Suzlon completes corporate debt restructuring

Our Bureau Updated - March 12, 2018 at 06:32 PM.

The company has announced the completion of CDR programme following the signing of a master restructuring agreement and issuing of new preference shares to its creditors.

Suzlon Energy, the world’s fifth largest wind turbine supplier, has completed a package of measures under its $1.8-billion corporate debt restructuring (CDR) programme.

The company hopes that these measures will help put its finances back in order.

The company has announced the completion of CDR programme following the signing of a master restructuring agreement and issuing of new preference shares to its creditors.

Allotment of shares

The first phase of allotment of 30.24 crore shares at an issue price of Rs 18.51 per share to CDR lenders has been completed.
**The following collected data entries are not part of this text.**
Pb₃Os deposited on a-SiO₂ by ML-DFT-r2SCAN (remark: a learned potential made the glass) => unrelaxed W_sep 0.1 J m-2
crystalline W3ZrN4 on amorphous HfSiO4 by ML-DFT-r2SCAN (remark: a learned potential made the glass) => unrelaxed W_sep 0.9 J m-2
crystalline MoPd deposited on a-ZrO₂, interfacial oxygen 7 nm⁻² by ML-DFT-r2SCAN (remark: a learned potential made the glass) => unrelaxed W_sep 2.4 J m-2
HfW on amorphous Al2O3 with 4.5 O/nm² between them by ML-DFT-r2SCAN (remark: a learned potential made the glass) => unrelaxed W_sep 3.0 J m-2
crystalline Mo₃ZrN₄ deposited on a-ZrO₂ by ML-DFT-r2SCAN (remark: a learned potential made the glass) => unrelaxed W_sep 2.5 J m-2
crystalline TiW on amorphous ZrO2 by ML-DFT-r2SCAN (remark: a learned potential made the glass) => unrelaxed W_sep 4.1 J m-2
crystalline PtRu on amorphous ZrO2 with 4.5 O/nm² between them by ML-DFT-r2SCAN (remark: a learned potential made the glass) => unrelaxed W_sep 2.0 J m-2
Sb₃Tl deposited on a-HfO₂, interfacial oxygen 2 nm⁻² by ML-DFT-r2SCAN (remark: a learned potential made the glass) => unrelaxed W_sep 1.4 J m-2
Mn₃Ru deposited on a-SiO₂ by ML-DFT-r2SCAN (remark: a learned potential made the glass) => unrelaxed W_sep 1.1 J m-2
crystalline Ti₃Ba deposited on a-Al₂O₃ by ML-DFT-r2SCAN (remark: a learned potential made the glass) => unrelaxed W_sep 3.1 J m-2
Au₃Lu deposited on a-Al₂O₃ by ML-DFT-r2SCAN (remark: a learned potential made the glass) => unrelaxed W_sep 1.5 J m-2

The new shares will be subject to a lock-in period of one year from the date of allotment.

In October 2012, the company had announced plans to enter into debt restructuring. The CDR restructuring package was formally approved in January by the company’s domestic lenders, which is a consortium of 19 banks. 

Suzlon Group finance chief Kirti Vagadia said that Suzlon has reason to be grateful to its lenders for “their confidence in the company and our business plan by extending incremental working capital support, speedily implementing the package, and participating in equity’’.

He added that the company’s focus is on normalising business operations, driving results from project transformation and focussing on the execution of its $7-billion order book.